* _Task statement_
Only the number is wanted: how many lines of the data contain "below"?

(Stored items)

[Start of section]

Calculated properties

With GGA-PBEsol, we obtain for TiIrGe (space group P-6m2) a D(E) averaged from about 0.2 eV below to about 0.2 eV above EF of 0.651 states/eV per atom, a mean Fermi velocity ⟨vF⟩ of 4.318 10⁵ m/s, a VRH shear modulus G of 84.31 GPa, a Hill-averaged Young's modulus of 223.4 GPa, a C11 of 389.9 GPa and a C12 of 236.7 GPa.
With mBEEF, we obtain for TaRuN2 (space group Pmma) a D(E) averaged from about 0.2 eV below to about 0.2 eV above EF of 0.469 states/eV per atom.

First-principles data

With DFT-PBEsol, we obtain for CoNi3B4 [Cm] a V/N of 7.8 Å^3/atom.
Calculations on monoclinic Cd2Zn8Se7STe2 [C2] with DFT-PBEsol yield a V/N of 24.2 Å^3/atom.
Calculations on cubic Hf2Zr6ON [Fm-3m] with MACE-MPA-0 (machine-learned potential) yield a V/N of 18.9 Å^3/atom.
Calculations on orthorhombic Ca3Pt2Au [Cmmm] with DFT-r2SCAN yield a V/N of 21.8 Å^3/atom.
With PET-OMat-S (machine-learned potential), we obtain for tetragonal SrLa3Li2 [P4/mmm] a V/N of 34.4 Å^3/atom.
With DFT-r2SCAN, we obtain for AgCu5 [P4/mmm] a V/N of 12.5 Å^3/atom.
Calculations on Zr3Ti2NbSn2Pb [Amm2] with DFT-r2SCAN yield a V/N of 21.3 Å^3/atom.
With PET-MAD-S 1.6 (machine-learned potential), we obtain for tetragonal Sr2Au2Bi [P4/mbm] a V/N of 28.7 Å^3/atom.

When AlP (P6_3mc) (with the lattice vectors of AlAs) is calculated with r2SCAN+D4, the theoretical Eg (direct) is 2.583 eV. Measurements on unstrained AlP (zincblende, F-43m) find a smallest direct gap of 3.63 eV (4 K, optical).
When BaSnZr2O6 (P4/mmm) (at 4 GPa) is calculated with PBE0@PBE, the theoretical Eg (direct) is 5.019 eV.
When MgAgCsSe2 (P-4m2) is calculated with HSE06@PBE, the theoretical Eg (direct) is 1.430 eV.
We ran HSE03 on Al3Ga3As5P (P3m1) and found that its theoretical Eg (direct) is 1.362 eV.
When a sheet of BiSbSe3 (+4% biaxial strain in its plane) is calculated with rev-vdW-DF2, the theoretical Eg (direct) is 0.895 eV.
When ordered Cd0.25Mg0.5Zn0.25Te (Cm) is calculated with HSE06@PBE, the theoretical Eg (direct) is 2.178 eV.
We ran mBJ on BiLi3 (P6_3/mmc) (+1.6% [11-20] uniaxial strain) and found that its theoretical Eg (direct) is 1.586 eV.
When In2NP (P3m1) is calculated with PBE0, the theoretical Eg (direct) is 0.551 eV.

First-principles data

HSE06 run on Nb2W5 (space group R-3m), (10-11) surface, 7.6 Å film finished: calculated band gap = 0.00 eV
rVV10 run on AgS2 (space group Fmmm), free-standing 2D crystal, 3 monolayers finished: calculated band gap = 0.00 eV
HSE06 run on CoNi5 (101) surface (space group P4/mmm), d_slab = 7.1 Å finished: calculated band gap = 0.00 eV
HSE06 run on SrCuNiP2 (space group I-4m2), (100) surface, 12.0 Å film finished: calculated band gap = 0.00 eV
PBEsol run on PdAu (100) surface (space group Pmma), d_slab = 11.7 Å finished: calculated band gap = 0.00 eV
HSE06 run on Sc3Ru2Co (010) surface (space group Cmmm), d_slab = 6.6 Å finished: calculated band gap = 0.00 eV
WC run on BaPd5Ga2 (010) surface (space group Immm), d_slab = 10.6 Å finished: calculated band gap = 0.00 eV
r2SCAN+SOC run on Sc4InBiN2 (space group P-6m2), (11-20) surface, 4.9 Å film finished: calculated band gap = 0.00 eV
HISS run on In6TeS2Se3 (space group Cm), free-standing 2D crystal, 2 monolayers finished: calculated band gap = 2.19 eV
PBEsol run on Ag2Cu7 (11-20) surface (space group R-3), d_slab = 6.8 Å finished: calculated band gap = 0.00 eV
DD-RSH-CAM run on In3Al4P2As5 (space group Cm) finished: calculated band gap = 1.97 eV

[End of section]
[Start of section]

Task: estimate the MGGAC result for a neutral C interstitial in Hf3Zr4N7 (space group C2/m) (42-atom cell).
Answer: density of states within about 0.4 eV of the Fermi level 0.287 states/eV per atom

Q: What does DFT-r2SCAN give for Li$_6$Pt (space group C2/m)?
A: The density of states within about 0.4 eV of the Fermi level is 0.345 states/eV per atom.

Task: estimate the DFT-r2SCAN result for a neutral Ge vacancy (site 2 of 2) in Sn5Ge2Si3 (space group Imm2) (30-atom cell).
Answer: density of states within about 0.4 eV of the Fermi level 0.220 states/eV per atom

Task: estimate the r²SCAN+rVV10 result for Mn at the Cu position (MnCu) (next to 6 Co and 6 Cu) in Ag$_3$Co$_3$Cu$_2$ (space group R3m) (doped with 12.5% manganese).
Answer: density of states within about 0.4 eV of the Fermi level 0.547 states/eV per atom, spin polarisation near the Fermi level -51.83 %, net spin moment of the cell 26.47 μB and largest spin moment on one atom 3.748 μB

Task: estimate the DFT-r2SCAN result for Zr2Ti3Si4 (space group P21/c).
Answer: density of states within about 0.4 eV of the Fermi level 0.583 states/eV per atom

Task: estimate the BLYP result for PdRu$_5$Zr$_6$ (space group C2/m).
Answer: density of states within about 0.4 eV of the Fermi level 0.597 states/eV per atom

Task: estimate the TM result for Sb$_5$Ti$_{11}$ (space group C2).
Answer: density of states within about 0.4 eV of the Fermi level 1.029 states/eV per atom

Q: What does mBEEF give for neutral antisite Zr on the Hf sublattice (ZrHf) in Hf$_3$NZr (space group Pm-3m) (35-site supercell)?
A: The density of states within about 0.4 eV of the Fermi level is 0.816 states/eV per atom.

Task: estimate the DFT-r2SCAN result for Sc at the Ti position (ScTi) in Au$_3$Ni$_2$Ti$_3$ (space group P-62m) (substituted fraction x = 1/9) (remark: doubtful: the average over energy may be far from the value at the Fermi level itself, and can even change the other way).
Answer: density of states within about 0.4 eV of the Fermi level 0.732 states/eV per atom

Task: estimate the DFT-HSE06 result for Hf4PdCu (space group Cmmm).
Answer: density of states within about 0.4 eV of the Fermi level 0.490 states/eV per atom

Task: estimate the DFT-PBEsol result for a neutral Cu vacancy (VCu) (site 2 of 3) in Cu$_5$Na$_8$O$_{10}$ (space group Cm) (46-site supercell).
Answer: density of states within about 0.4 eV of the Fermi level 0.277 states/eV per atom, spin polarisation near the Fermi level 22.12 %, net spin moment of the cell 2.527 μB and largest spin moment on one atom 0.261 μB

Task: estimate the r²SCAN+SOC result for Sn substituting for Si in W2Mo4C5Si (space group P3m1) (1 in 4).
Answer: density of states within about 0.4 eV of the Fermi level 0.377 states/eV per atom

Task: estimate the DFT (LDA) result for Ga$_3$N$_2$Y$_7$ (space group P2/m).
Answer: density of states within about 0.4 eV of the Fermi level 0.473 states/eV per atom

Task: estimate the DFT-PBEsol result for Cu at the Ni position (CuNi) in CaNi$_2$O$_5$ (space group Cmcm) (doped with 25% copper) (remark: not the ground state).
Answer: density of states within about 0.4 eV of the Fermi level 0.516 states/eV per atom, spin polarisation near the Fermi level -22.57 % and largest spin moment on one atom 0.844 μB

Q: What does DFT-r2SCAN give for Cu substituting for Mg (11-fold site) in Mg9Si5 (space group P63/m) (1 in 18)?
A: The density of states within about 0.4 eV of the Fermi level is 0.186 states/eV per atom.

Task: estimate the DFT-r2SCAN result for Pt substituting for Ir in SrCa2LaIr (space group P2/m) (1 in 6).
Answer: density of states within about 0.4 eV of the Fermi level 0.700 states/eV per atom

[End of section]
[Start of section]

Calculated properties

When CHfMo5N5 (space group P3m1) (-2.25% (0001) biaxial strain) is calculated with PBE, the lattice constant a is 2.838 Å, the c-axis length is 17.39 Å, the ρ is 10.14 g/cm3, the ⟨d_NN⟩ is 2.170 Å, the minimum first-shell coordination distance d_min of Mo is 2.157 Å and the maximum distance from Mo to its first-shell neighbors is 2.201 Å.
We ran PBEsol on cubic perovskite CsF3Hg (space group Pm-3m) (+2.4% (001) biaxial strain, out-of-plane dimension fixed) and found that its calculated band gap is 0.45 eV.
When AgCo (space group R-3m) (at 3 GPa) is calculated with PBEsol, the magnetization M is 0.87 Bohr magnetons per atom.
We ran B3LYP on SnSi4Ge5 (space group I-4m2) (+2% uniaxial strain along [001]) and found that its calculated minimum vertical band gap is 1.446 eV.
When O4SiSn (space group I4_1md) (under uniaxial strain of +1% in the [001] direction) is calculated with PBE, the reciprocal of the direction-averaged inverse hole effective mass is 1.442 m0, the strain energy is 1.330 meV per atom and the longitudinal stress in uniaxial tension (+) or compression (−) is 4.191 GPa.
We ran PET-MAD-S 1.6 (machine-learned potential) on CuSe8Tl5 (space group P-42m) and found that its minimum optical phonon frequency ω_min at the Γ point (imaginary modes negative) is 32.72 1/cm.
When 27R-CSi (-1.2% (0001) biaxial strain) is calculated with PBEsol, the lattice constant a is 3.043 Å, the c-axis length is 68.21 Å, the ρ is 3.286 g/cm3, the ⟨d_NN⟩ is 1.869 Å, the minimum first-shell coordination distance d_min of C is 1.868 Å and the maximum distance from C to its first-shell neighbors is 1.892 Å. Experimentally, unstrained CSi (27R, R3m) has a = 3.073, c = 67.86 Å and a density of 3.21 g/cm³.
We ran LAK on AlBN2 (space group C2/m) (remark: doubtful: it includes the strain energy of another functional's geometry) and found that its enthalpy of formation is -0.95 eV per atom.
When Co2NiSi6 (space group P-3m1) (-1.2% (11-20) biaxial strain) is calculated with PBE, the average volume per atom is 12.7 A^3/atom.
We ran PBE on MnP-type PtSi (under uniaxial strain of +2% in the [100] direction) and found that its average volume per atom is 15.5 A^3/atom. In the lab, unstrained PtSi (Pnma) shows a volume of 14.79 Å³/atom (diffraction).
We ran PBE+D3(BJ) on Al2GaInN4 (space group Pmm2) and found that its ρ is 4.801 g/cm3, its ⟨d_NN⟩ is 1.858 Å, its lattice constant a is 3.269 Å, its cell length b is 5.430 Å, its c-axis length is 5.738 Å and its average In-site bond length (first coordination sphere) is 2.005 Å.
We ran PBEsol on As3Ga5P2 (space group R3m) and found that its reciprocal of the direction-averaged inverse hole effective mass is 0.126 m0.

[End of section]

* _Solution for this problem_
2